Airborne Visual Detection of Small Unmanned Aircraft Systems with ADS-B
Jamey D. Jacob, School of Aerospace Engineering, Oklahoma State University Jon Loffi, School of Aviation, Oklahoma State University Taylor Mitchell, Unmanned Systems Research Institute, Oklahoma State University Matt Vance, School of Aviation, Oklahoma State University Ryan Wallace, Professor of Aerospace Science, Polk State College
One key challenge of integrating Unmanned Aircraft Systems (UAS) platforms into the National Airspace System is the potential for midair collisions between manned aircraft and the unmanned system. The lack of an established UAS benchmark for Detect, Sense and Avoid Systems put the preponderance of avoidance efforts on manned aircraft pilots to visually see and avoid potential collision threats. The small size, unusual configurations, and diverse operational applications of unmanned systems make UAS platforms difficult to visually identify. This paper sought to determine the mean visibility distance of small UAS systems (sUAS) to an alerted pilot flying a general aviation aircraft in visual meteorological conditions (VMC). The study evaluated mean visibility distance to various small UAS platforms based on a scripted set of UAS convergence conditions. The study utilized a quantitative, experimental design in which a general aviation aircraft was flown into a UAS operations area.
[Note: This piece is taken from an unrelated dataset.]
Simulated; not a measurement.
{"material": "amorphous Sc₀.₇Tb₀.₃O₁.₅ on SiGe", "family": "amorphous insulators on silicon, germanium and other cubic channels", "design": {"channel": "SiGe", "host": "Sc", "guest": "Tb", "share": 0.3, "nitrogen": 0}, "what": "one periodic stack of amorphous Sc₀.₇Tb₀.₃O₁.₅ and SiGe(001), with two interfaces", "formula": "Sc35Tb15Ge44O91Si44", "method": "A stack is periodic, with two abrupt interfaces on SiGe(001), and has no native oxide, interlayer, hydrogen or fixed charge. The insulator has just enough extra anions to take the electrons of the faces' cut bonds. The channel is an unstrained, ordered cell of eight atoms, and not a random alloy. The insulator was melted and quenched between the faces by the learned potential PET-MAD, with every mass set to 25 u, under restraints that keep the channel whole, its back bonds free of anions, the anions apart and the film unpolarised. Then r²SCAN relaxed it for up to about eight steps at one k-point, with the channel's inner planes held, and lined up the two sides by the potentials at their atoms. The insulator's edges are medians over 6 cells of the glass alone, which PET-MAD quenched and r²SCAN relaxed. They are from PBE0 with 1/ε∞ of exact exchange, in one snapshot of PET-MAD's zero-point and 300 K vibrations. The channel's edges are HSE06's at r²SCAN's lattice, with the valence edge raised as spin–orbit coupling raises r²SCAN's. The code is our DFT code, but for the channel's lattice and spin–orbit shift and the glass's ε∞, which are VASP's.", "check_against_measurements": {"summary": "This method failed its check, against internal photoemission from one group on 12 channels and photoemission from seven groups on silicon. Between channels, a change in the insulator's conduction edge over the channel's valence edge was 0.68 eV off (root mean square), where 0.5 was allowed and predicting no change gives 0.70. A change of insulator was 0.69 eV off for electrons, against 0.64, and 0.87 for holes, against 0.92. Without silica, both were about twice as far off as predicting no change. Against internal photoemission, the conduction edges of insulators other than silica lay 0.5 eV too low on silicon, on average, and 0.5 eV too high on germanium. Barriers for holes were 0.7 eV too high on average, and Al₂O₃'s and HfO₂'s on silicon 0.9 to 2.3 eV too high. Nine of the alloy channels weren't compared, SiGe among them. The channel's gap, which the barrier for electrons subtracts, is unchecked, as are the density, the permittivity and the bonds.", "properties": {}}, "known_limit": "Where our DFT code holds a lanthanide's 4f shell in the core, it uses pslibrary's PAW files with an added f projector. That projector was set by agreement with VASP, so a repeat in VASP isn't wholly independent.", "caveats": ["The potential feels no long-range field, and it sets where the ions near the interface end up, and so the interface's dipole. Melting eight pairs again in r²SCAN moved their mean barriers by up to 0.7 eV, and the standard errors leave that out.", "A stack has a gap if r²SCAN gives it over 0.3 eV at its one k-point. The others are averaged in, and the mean is unsound if they are the majority.", "The learned potential treated Tb as Y. DFT has Tb with its 4f shell in the core, so the edges leave out any 4f levels.", "By our own rule, a cell is partly crystallised if its cations' strongest Bragg peak is over half a perfect crystal's. Glassy ones have 0.15 to 0.4 of it, and some lie between.", "The hybrid's gaps of these glasses can miss those of real films by about 2 eV either way. Silica's is 9.9 eV against a measured 8.9 (Afanas'ev and Stesmans, 2000)."], "this_stack": {"electron_barrier_ev": 1.678, "hole_barrier_ev": 3.176, "r2scan_gap_at_one_k_point_ev": 0.807}, "mean_of_all_stacks": {"electron_barrier_ev": 2.136, "hole_barrier_ev": 2.717, "percent_with_a_gap": 80.0}, "partly_crystallised": false, "strongest_bragg_peak_of_the_cations": 0.276, "mean_atom_of_the_channel_faces": {"bonds_to_insulator_anions": 2.125, "bonds_to_insulator_cations": 0.0, "bonds_along_the_face": 0.0, "share_with_under_four_bonds": 0.0}, "largest_force_left_ev_angstrom": 0.267, "quench_ps": 13.8, "structure_from_learned_potential": {"lattice_angstrom": [[11.106, 0.0, 0.0], [0.0, 11.106, 0.0], [0.0, 0.0, 31.205]], "sites_fractional": [["Si", 0.0292, 0.0277, 0.4711], ["Ge", 0.2138, 0.2514, 0.433], ["Si", 0.9439, 0.5292, 0.4696], ["Ge", 0.2899, 0.7837, 0.4429], ["Si", 0.501, 0.9905, 0.4407], ["Ge", 0.782, 0.28, 0.4592], ["Si", 0.5301, 0.5372, 0.4532], ["Ge", 0.7287, 0.7611, 0.4425], ["Si", 0.0859, 0.3917, 0.3981], ["Ge", 0.3781, 0.13, 0.401], ["Si", 0.1196, 0.8931, 0.4053], ["Ge", 0.3894, 0.6238, 0.4014], ["Si", 0.6288, 0.3834, 0.41], ["Ge", 0.8919, 0.1217, 0.4099], ["Si", 0.6133, 0.8778, 0.3931], ["Ge", 0.8799, 0.6304, 0.4049], ["Si", 0.9985, 0.2449, 0.3557], ["Ge", 0.2483, 0.0026, 0.3565], ["Si", 0.0098, 0.7534, 0.3592], ["Ge", 0.2437, 0.4973, 0.358], ["Si", 0.5092, 0.2564, 0.3596], ["Ge", 0.7542, 0.0086, 0.3582], ["Si", 0.5003, 0.7452, 0.3529], ["Ge", 0.749, 0.5031, 0.3595], ["Si", 0.1223, 0.125, 0.3114], ["Ge", 0.3778, 0.375, 0.3114], ["Si", 0.1223, 0.625, 0.3114], ["Ge", 0.3778, 0.875, 0.3114], ["Si", 0.6223, 0.125, 0.3114], ["Ge", 0.8778, 0.375, 0.3114], ["Si", 0.6223, 0.625, 0.3114], ["Ge", 0.8778, 0.875, 0.3114], ["Si", 0.0027, 0.0, 0.2669], ["Ge", 0.2472, 0.25, 0.2669], ["Si", 0.0027, 0.5, 0.2669], ["Ge", 0.2472, 0.75, 0.2669], ["Si", 0.5027, 0.0, 0.2669], ["Ge", 0.7472, 0.25, 0.2669], ["Si", 0.5027, 0.5, 0.2669], ["Ge", 0.7472, 0.75, 0.2669], ["Si", 0.1223, 0.375, 0.2224], ["Ge", 0.3778, 0.125, 0.2224], ["Si", 0.1223, 0.875, 0.2224], ["Ge", 0.3778, 0.625, 0.2224], ["Si", 0.6223, 0.375, 0.2224], ["Ge", 0.8778, 0.125, 0.2224], ["Si", 0.6223, 0.875, 0.2224], ["Ge", 0.8778, 0.625, 0.2224], ["Si", 0.0027, 0.25, 0.178], ["Ge", 0.2472, 0.0, 0.178], ["Si", 0.0027, 0.75, 0.178], ["Ge", 0.2472, 0.5, 0.178], ["Si", 0.5027, 0.25, 0.178], ["Ge", 0.7472, 0.0, 0.178], ["Si", 0.5027, 0.75, 0.178], ["Ge", 0.7472, 0.5, 0.178], ["Si", 0.1223, 0.125, 0.1335], ["Ge", 0.3778, 0.375, 0.1335], ["Si", 0.1223, 0.625, 0.1335], ["Ge", 0.3778, 0.875, 0.1335], ["Si", 0.6223, 0.125, 0.1335], ["Ge", 0.8778, 0.375, 0.1335], ["Si", 0.6223, 0.625, 0.1335], ["Ge", 0.8778, 0.875, 0.1335], ["Si", 0.0078, 0.9941, 0.0882], ["Ge", 0.2444, 0.2569, 0.0882], ["Si", 0.9998, 0.5031, 0.0881], ["Ge", 0.2494, 0.7507, 0.0861], ["Si", 0.4956, 0.0063, 0.0896], ["Ge", 0.749, 0.2509, 0.0889], ["Si", 0.4994, 0.5019, 0.0876], ["Ge", 0.7495, 0.7494, 0.0884], ["Si", 0.1178, 0.3808, 0.0428], ["Ge", 0.3806, 0.141, 0.0441], ["Si", 0.1314, 0.88, 0.0392], ["Ge", 0.3782, 0.6258, 0.0397], ["Si", 0.6259, 0.3799, 0.0447], ["Ge", 0.8838, 0.1233, 0.0466], ["Si", 0.6129, 0.8746, 0.0486], ["Ge", 0.8866, 0.6332, 0.0417], ["Si", 0.0219, 0.2275, 0.003], ["Ge", 0.2501, 0.033, 0.9948], ["Si", 0.0224, 0.7436, 0.995], ["Ge", 0.2227, 0.524, 0.9938], ["Si", 0.5212, 0.2484, 0.9992], ["Ge", 0.7244, 0.0179, 0.0075], ["Si", 0.5249, 0.7369, 0.9991], ["Ge", 0.7346, 0.5225, 0.9994], ["O", 0.3266, 0.0259, 0.9446], ["O", 0.9427, 0.2767, 0.9639], ["Tb", 0.5362, 0.9953, 0.9294], ["O", 0.652, 0.8145, 0.8869], ["Sc", 0.5313, 0.383, 0.6536], ["O", 0.6483, 0.0324, 0.6321], ["O", 0.4946, 0.5167, 0.6932], ["Sc", 0.745, 0.0253, 0.5097], ["O", 0.478, 0.2674, 0.7442], ["O", 0.6847, 0.3143, 0.678], ["O", 0.619, 0.8032, 0.6435], ["O", 0.373, 0.0812, 0.8089], ["Sc", 0.7286, 0.6589, 0.5364], ["O", 0.2608, 0.2988, 0.7629], ["O", 0.6113, 0.3028, 0.5948], ["Sc", 0.7864, 0.9674, 0.7492], ["Sc", 0.8687, 0.3336, 0.815], ["O", 0.0687, 0.7141, 0.5682], ["Tb", 0.4675, 0.6855, 0.6256], ["O", 0.4483, 0.7557, 0.6929], ["Tb", 0.2613, 0.9488, 0.6158], ["Sc", 0.4456, 0.8624, 0.5369], ["Sc", 0.7212, 0.0943, 0.8419], ["O", 0.2243, 0.8315, 0.6703], ["O", 0.7547, 0.4159, 0.7721], ["Tb", 0.3407, 0.1475, 0.7117], ["Sc", 0.8268, 0.8598, 0.9129], ["O", 0.6327, 0.638, 0.4691], ["Sc", 0.1364, 0.4123, 0.7909], ["Sc", 0.8573, 0.5767, 0.7663], ["O", 0.0606, 0.9736, 0.6156], ["Sc", 0.783, 0.123, 0.6614], ["Tb", 0.2695, 0.0571, 0.8724], ["O", 0.4509, 0.4994, 0.496], ["O", 0.6784, 0.638, 0.8018], ["O", 0.9703, 0.4825, 0.8056], ["O", 0.152, 0.6828, 0.8331], ["O", 0.9479, 0.8053, 0.9573], ["O", 0.1422, 0.2003, 0.5797], ["Tb", 0.121, 0.6275, 0.6962], ["Sc", 0.562, 0.9392, 0.6858], ["Tb", 0.6706, 0.249, 0.7472], ["O", 0.5765, 0.7457, 0.5595], ["Sc", 0.2535,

Study pilots were instructed to locate a flying UAS aircraft without bearing assistance. Both the UAS and manned aircraft were assigned vertically de-conflicted altitudes with the UAS aircraft executing a series of converging and crossing courses relative to the manned aircraft. The distance at which the pilot visually located the UAS platform was timestamped and electronically recorded via a GPS tracking device. The various conditions were statistically analyzed to determine significant visibility differences among the various convergence conditions.